Prompt:
According to the C compiler document below, why were .NET and C# picked for the project, even though a functional language would likely be more suitable? Explain in one or two sentences.

Skip to content

Latest commit

 

History

History
300 lines (205 loc) · 11.9 KB

doc.md

File metadata and controls

300 lines (205 loc) · 11.9 KB

C Compiler

1 Objective

The goal is to create a simple C compiler. The compiler should be able to read a basic C file, convert it into NASM assembly, and generate an executable file from it.

C is a straightforward language, which is why the compiler was chosen to be a C compiler.

Through this project, I will learn how a compiler is structured and gain a deeper understanding of the theory behind it. Additionally, I will become familiar with and use assembly language. Patterns like Lexer and Parser will be applied, giving me practical experience.

The compiler will be developed according to the Open-Closed Principle, allowing for incremental extensions over time. It should be able to output strings without preprocessor directives and handle basic integer calculations, as well as initialize and use variables. A semantic analyzer and optimizer will not be implemented initially. However, calculations that don’t involve variables will be computed directly.

2 Approach

2.1 Technology Selection

The compiler is being developed using .NET 6.0 and C#. I chose the .NET framework and C# because I have the most experience with them, and the project itself is already very complex. However, I am aware that a functional programming language (e.g., Haskell) would likely be more suitable.

Lunarvim is my preferred development environment on the Linux distribution EndeavourOS. Since I work on this project in my free time, it was advantageous to stay in my familiar environment. This allowed me to focus entirely on the complexity of the project.

2.2 Modular Structure

2.2.1 Lexer

The lexer analyzes source code and divides it into tokens.

To Do:
Implement a lex method.

Data provided:
A fitted model's guesses (not first-principles results):

Task: estimate the ML-r²SCAN with HSE06 band edges result for a Ca atom occupying a Zn lattice site (CaZn) in tetragonal zinc silicon phosphide (space group I-42d) (optimal growth conditions for forming the defect) (remark: further charges may be stable).
Answer: defect formation energy E^f for a mid-gap Fermi level 1.99 eV

Q: What does ML-HSE give for tetragonal Li2Zn2OSe2Cl2 (space group I-4m2)?
A: The predicted bandgap energy is 2.31 eV.

Task: estimate the ML-r²SCAN result for orthorhombic LiAg2F4 (space group Fddd).
Answer: predicted bandgap energy 0.00 eV

Q: What does ML-r²SCAN give for orthorhombic Sc4In8Cu3Pd3 (space group Imm2)?
A: The formation energy per atom is -0.49 eV/atom.

Q: What does ML-r²SCAN+rVV10 give for the (0001) surface of Ga2NP (space group R3m)?
A: The valence band maximum below the vacuum level is 5.61 eV.

Q: What does ML-r²SCAN give for a Sc3CoC4/GaSb (110) stack?
A: The interfacial energy σ is 0.18 J m-2.

Q: What does ML-r²SCAN give for cubic Ba4Bi3MgO12 (space group Im-3m)?
A: The predicted bandgap energy is 0.00 eV.

Q: What does ML-r²SCAN give for orthorhombic Sr3Si2O7(001) surface (space group Cmc2_1)?
A: The valence band maximum below the vacuum level is 4.04 eV.

Task: estimate the ML-r²SCAN result for NbAl3 on F-terminated diamond(001).
Answer: interfacial energy σ -2.52 J m-2

Task: estimate the ML-RPBE result for the (100) surface of SmU3Al2Ag6Ir28 (space group C2/m).
Answer: DFT-RPBE adsorption energy E_ads of H -0.37 eV

Task: estimate the ML-r²SCAN result for a neutral Te monovacancy (VTe) in tetragonal Sr2Au2Te2OF2 (space group I4/mmm) (in the tellurium-rich limit).
Answer: E_f 0.86 eV

Task: estimate the ML-r²SCANh result for orthorhombic TiGeWO6 (space group Cmmm) (remark: without LO-TO splitting).
Answer: highest phonon wavenumber at q = 0 (without LO–TO splitting) 834 1/cm

Q: What does ML-r²SCAN with HSE06 band edges give for Ru2B3 on AlGaN2(000-1) (remark: this method failed a lab check)?
A: The Ec − EF at the interface is 1.55 eV.

Q: What does ML-r²SCAN give for orthorhombic Hf2NiCu (space group Amm2)?
A: The ħω_p is 3.48 eV.

Q: What does ML-r²SCAN give for orthorhombic YMnCo(001) surface (space group Imma)?
A: The work function is 3.18 eV.

Task: estimate the ML-r²SCAN+rVV10 with HSE06 band edges result for the Ta2Te3 (20-1)/ferroelectric orthorhombic HfO2 (100) interface (remark: this method failed a lab check).
Answer: Ec − EF at the interface 2.60 eV

Task: estimate the ML-r²SCAN result for a Sb/AlP (001) stack.
Answer: interfacial energy σ 0.83 J m-2

Q: What does ML-GGA-PBEsol give for tetragonal Co3Si5(112) surface (space group P-4n2)?
A: The work function is 4.94 eV.

Task: estimate the ML-r²SCAN result for cubic Mo3Co2C(210) surface (space group P4_132).
Answer: work function 4.25 eV

Q: What does ML-r²SCAN+rVV10 give for a dilute B impurity in rhombohedral bismuth (space group R-3m)?
A: The solution energy relative to the elemental solute is 3.03 eV.

Q: What does ML-r²SCAN give for hexagonal Ta2V3Si (space group P6_3/mmc)?
A: The resistivity ρ at 300 K is 69 μΩ cm.

Task: estimate the ML-r²SCAN and r²SCAN+rVV10 result for orthorhombic Ra2CdP2 (space group Ibam).
Answer: optical permittivity ε_opt 8.5

Task: estimate the ML-r²SCAN result for cubic ZrTa7Sn (space group F-43m).
Answer: shear modulus G 52 GPa

Task: estimate the ML model of the study of adsorption in HSE06 (starting from r²SCAN+rVV10's structures) result for monoclinic AgSb2Te3Br(210) surface (space group P2_1/m).
Answer: energy of adsorption of CO from the Heyd–Scuseria–Ernzerhof (HSE06) functional -0.14 eV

Response area:
The author chose the .NET framework and C# because they have the most experience with them, and the project itself is already very complex.